Saving Face
Techniques for Managing Anger
What specific techniques might the husband use to counter his anger? Explain why you chose this specific technique.
Case I:
Managing one's anger effectively is a part of every day life. From little frustrations like traffic jams to seemingly catastrophic work-related snafus, one's ability to navigating infuriating situations is essential to one's ability to maintain functionality and positive, healthy relationships. This is important to note because, in the present case study concerning an angry husband and his unemployed wife, the former party is not wrong in his frustrations but he is clearly wrong in his behavior. As the text by Abigail & Cahn (2011) shows, there are myriad anger management techniques that might be used in such a scenario not simply to prevent such terrible outbursts as the one which occurs here but also to bring constructive and corrective terms to a point of contention.
In the case, the wife has engaged in a number of behaviors which have created marital tensions. In the perception of her husband, she has not tried very hard to find a job nor has she done anything to help around the house during her considerable down-time. It is not unreasonable that the husband should experience frustration. However, that he should have responded by throwing his wife's laptop across a room and departing the house for a bar is neither rational nor constructive. It is indicative of severe anger management issues. This is why there are several techniques suggested by our text that would apply here. First and foremost, the husband in this case must learn to 'take time outs' when he finds his frustrations boiling over into such outbursts as the one described by the case.
The marriage would benefit significantly from a rational expression of the husband's frustrations. By taking a time out, walking away from his wife momentarily in order to get control over his emotions, and collecting his thoughts, the husband may find that he is better able to express the feelings of frustration with his wife. In turn, he may also find that with rational and calm discussion, she is able to defend her position as well. This might produce mutual understanding and consideration of ways that both parties can contribute to an improved living situation. This also points to another technique which is inherent to such a process of open communication. The text recommends that conflict partners find a way to 'uncover the emotion that is disguised as anger.' In this case, more open discussion on the issue could help to uncover latent issues in the relationship such as marital discontent, depression or other suppressed emotional patterns that have manifested as anger. Open communication may help to uncover the source of the wife's frustrating behavior.
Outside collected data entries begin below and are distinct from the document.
At the r2SCAN+rVV10 level, an inhibitor layer of butylphosphonic acid (bound by BuPO3H2 + OH* → PC4H10O3* + H2O) on model native oxide of W: a-WO3, 4.1 OH nm⁻² (1.46 nm² supercell, coverage of 0.7 molecules/nm²) (remark: one patch of a glass that a learned potential made) shows a mean surface-adsorbate O-W bond length of 1.95 Å, a mean Bader charge summed over the atoms of a molecule's largest adsorbed fragment of -0.55 e and a dipole moment change per cell with respect to the uninhibited surface (positive end outward = positive) of 0.27 e Å.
[LDA (VWN)] Au3In (Pmmn), (100) surface, 7.1 Å film (remark: doubtful: it includes the strain energy of another functional's geometry): γ_surf = 1.03 J m-2
[PBEsol] CuCrO2 (C2/m): maximum site-projected spin moment = 2.261 Bohr magnetons [measured: CuCrO2 (R-3m): ordered moment 2.8 μB (single crystal, for Cr, 5 K, neutron diffraction)]
[PBEsol] Bi2CaO6 (#31): hole effective mass m_h* harmonically averaged over directions = 3.332 m_0
[HSE06@PBE] cubic SnCaO3, point defect Sr_{Ca}, 1-in-8 replacement: theoretical largest spacing between adjacent energy levels near the Fermi level = 3.041 eV, theoretical energy of the lowest unoccupied state relative to the highest occupied state = 3.041 eV [measured: undoped SnCaO3 (orthorhombic perovskite, Pnma): band gap 4.4 eV]
[PBE] AlNbTiC (#187): min. optical phonon freq. at Γ (imag. as negative) = 87.99 cm⁻¹
[PBE0@PBE] InP, (110) facet, film thickness 10.4 Å: ionisation energy = 5.92 eV [measured: ionisation energy 5.85 eV ((110) face, photoemission)]
[SevenNet-l3i5+D3(BJ) (machine-learned potential)] AlInCdO4 (#160), (11-20) facet, film thickness 8.4 Å: γ_surf = 1.09 J m-2
[r2SCAN] BiLi (#123): bulk modulus B = 38 GPa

{"compound": "enargite Cu₃AsS₄", "system": "point defect Sb_S (site 2 of 3), substitution level 1/16", "method": "DFT (PBEsol)", "substitution energy [eV]": 1.53}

Q: What does AM05 give for ScPt6In [P4/mmm, no. 123]?
A: The electronic density of states near the Fermi level (within about 0.4 eV) is 0.616 states/eV per atom.

Q: What does MVS give for Mo substituting for Ta in TaAu5 [Amm2] (1 in 6)?
A: The electronic density of states near the Fermi level (within about 0.4 eV) is 0.496 states/eV per atom.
Simulation summary

Q: What does r2SCAN meta-GGA give for Al2Mg2SrN4 in Cm?
A: The average volume per atom is 12 Å³ per atom.

Task: estimate the DFT (PBEsol) result for beta-cristobalite SiO2 in I-42d.
Answer: average volume per atom 15 Å³ per atom
As measured, SiO2 (P3221) has a volume of 12.56 Å³/atom (298 K, diffraction).

Q: What does HSE06 hybrid DFT give for BaSr5Sn2Te8 in Amm2?
A: The average volume per atom is 37 Å³ per atom.

Q: What does DFT (PBEsol) give for GaRhCaSr in R3m?
A: The average volume per atom is 30 Å³ per atom.

Q: What does DFT (PBEsol) give for InGaAl8As8Sb2 in Pm?
A: The average volume per atom is 25 Å³ per atom.

Task: estimate the PET-OMAD-S (machine-learned potential) result for Ta2Ag2Se5S in Cm.
Answer: average volume per atom 20 Å³ per atom

Task: estimate the GAM result for ZnNi3O7 in R-3.
Answer: average volume per atom 11 Å³ per atom

Task: estimate the SevenNet-0 (machine-learned potential) result for Ni2KTeSe in Cmcm.
Answer: average volume per atom 23 Å³ per atom

Task: estimate the DFT (PBEsol) result for Sr3Bi2 in P-3m1.
Answer: average volume per atom 39 Å³ per atom

Task: estimate the EAM (force field) result for AlAgCu3Ti in Amm2.
Answer: average volume per atom 15 Å³ per atom

Q: What does r2SCAN meta-GGA give for TiZr5Si4 in P4/m?
A: The average volume per atom is 18 Å³ per atom.

Task: estimate the DFT (PBEsol) result for Al5Cu2 in I4/mmm.
Answer: average volume per atom 15 Å³ per atom

Q: What does optB88-vdW give for Pd3Ag5Pt2Nb2 in Cm?
A: The average volume per atom is 17 Å³ per atom.

Task: estimate the DFT (PBEsol) result for SnNi2Hf2 in P42/mnm.
Answer: average volume per atom 16 Å³ per atom

Task: estimate the MACE-MPA-0 (machine-learned potential) result for Al4CuNi5 in P4/mmm.
Answer: average volume per atom 12 Å³ per atom

Q: What does MACE-MPA-0 (machine-learned potential) give for Co3Sc4Ge in P4/mmm?
A: The average volume per atom is 16 Å³ per atom.

Task: estimate the PET-OMat-S (machine-learned potential) result for alpha-WO3 in P4/nmm (remark: doubtful: this method may have relaxed the cell to another structure than the given one).
Answer: average volume per atom 14 Å³ per atom
As measured, WO3 (P4/nmm) has a volume of 13.83 Å³/atom (diffraction).

Q: What does DFT (PBEsol) give for Sn3CdPbTe5 in Cm?
A: The average volume per atom is 31 Å³ per atom.

Task: estimate the r2SCAN meta-GGA result for BiScSe in P4/nmm.
Answer: average volume per atom 26 Å³ per atom

Q: What does PET-MAD-S 1.6 (machine-learned potential) give for CaRa2SeO6 in Fm-3m?
A: The average volume per atom is 14 Å³ per atom.

Q: What does r2SCAN meta-GGA give for Zn4AuCdCa2 in Pm?
A: The average volume per atom is 20 Å³ per atom.

Q: What does PET-OMat-S (machine-learned potential) give for FeCeGe3 in Fmm2?
A: The average volume per atom is 18 Å³ per atom.

Q: What does MACE-MPA-0 (machine-learned potential) give for NiCo in C2/m?
A: The average volume per atom is 11 Å³ per atom.

Task: estimate the DFT (PBEsol) result for YZr3Cu2 in P4mm.
Answer: average volume per atom 20 Å³ per atom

It may well be that there is a reciprocal relationship between the husband's anger management issues and the wife's frustrating behaviors. Therefore, it is incumbent upon the husband to preemptively manage his temper. Thus, another technique which would seem to apply directly to the husband is that of finding alternative ways to release his anger. The husband might benefit from joining a gym or a sporting league, channeling his anger and frustration into more recreational pursuits.
Case II:
Explain the concept of face and how the characters could have supported one another's face using general techniques.
As the text by Abigail & Cahn (2011) indicates, conflict may often arise not out of an intentional desire to defy the will of another person but out of a fundamental misunderstanding of terms. Our primary text terms this misunderstanding as a failure to recognize or acknowledge the so-called 'demands of face.' These are often unspoken wants, needs and expectations formed by individuals in personal or working relationships and impasses in understanding these can contribute to festering sources of tension. This is well-demonstrated in the conflict permeating the relationship between Frank and Judy.
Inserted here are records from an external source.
Calculated properties

Ba3(BO3)As (space group P63/mmc), carriers: holes by HSE06 with spin-orbit coupling where it matters, averaged at 300 K, over all directions → avg. mh* at the HSE06 level 0.70 m_0
Ag2BeSnTe4 (silver beryllium tin telluride) (space group I-42m) by HSE06 with spin-orbit coupling where it matters, averaged at 300 K, over all directions → avg. mh* at the HSE06 level 0.19 m_0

{"compound": "C54 TiSi2(001) with a flat, clean surface", "system": "primitive surface cell, with a the shortest axis and c the longest", "method": "r²SCAN", "remark": "not checked against measurements; the bare face reconstructs in a wider cell", "probability of electron reflection into another band": 0.12}
{"compound": "pristine Si-terminated (001) surface of C11b WSi2", "system": "cut with its top layer 1.32 Å above the next (Si) layer, primitive surface cell", "method": "r²SCAN", "remark": "not checked against measurements", "probability of electron reflection into another band": 0.00}
{"compound": "bcc Mo(110) with an ordered adlayer of one H atom per primitive surface cell", "system": "primitive surface cell", "method": "r²SCAN", "remark": "not checked against measurements; the layer's order was imposed; the layer has no moiré or disorder to scatter from", "probability of electron reflection into another band": 0.04}
{"compound": "CsCl-type NiAl(110) with an ordered adlayer of one O atom per primitive surface cell", "system": "primitive surface cell", "method": "r²SCAN", "remark": "not checked against measurements; the layer's order was imposed; the layer has no moiré or disorder to scatter from", "probability of electron reflection into another band": 0.08}
{"compound": "pristine Si-terminated (100) surface of MnP-type RhSi", "system": "cut with its top layer 0.73 Å above the next (Si) layer, primitive surface cell", "method": "r²SCAN", "remark": "not checked against measurements", "probability of electron reflection into another band": 0.01}
{"compound": "clean, atomically flat CsCl-type ScAl(110) surface", "system": "primitive surface cell", "method": "r²SCAN", "remark": "not checked against measurements; the bare face reconstructs in a wider cell", "probability of electron reflection into another band": 0.00}
{"compound": "Co-terminated fluorite CoSi2(100) with a flat, clean surface", "system": "primitive surface cell", "method": "r²SCAN", "remark": "not checked against measurements", "probability of electron reflection into another band": 0.33}
{"compound": "CsCl-type RuAl(110) with an ordered adlayer of one H atom per primitive surface cell", "system": "primitive surface cell", "method": "r²SCAN", "remark": "not checked against measurements; the layer's order was imposed; the layer has no moiré or disorder to scatter from", "probability of electron reflection into another band": 0.29}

In many ways, both Frank and Judy have failed in using face to convey feelings and have failed in using face to recognize feelings in one another. This illuminates the concept of face as the general demeanor through which one expresses emotional and psychological disposition in the context of a relationship. Here, Frank and Judy's relationship would benefit substantially from the construct of Supportive Facework, in which both relationship partners work harder to empathize with the emotional signals being sent by one another.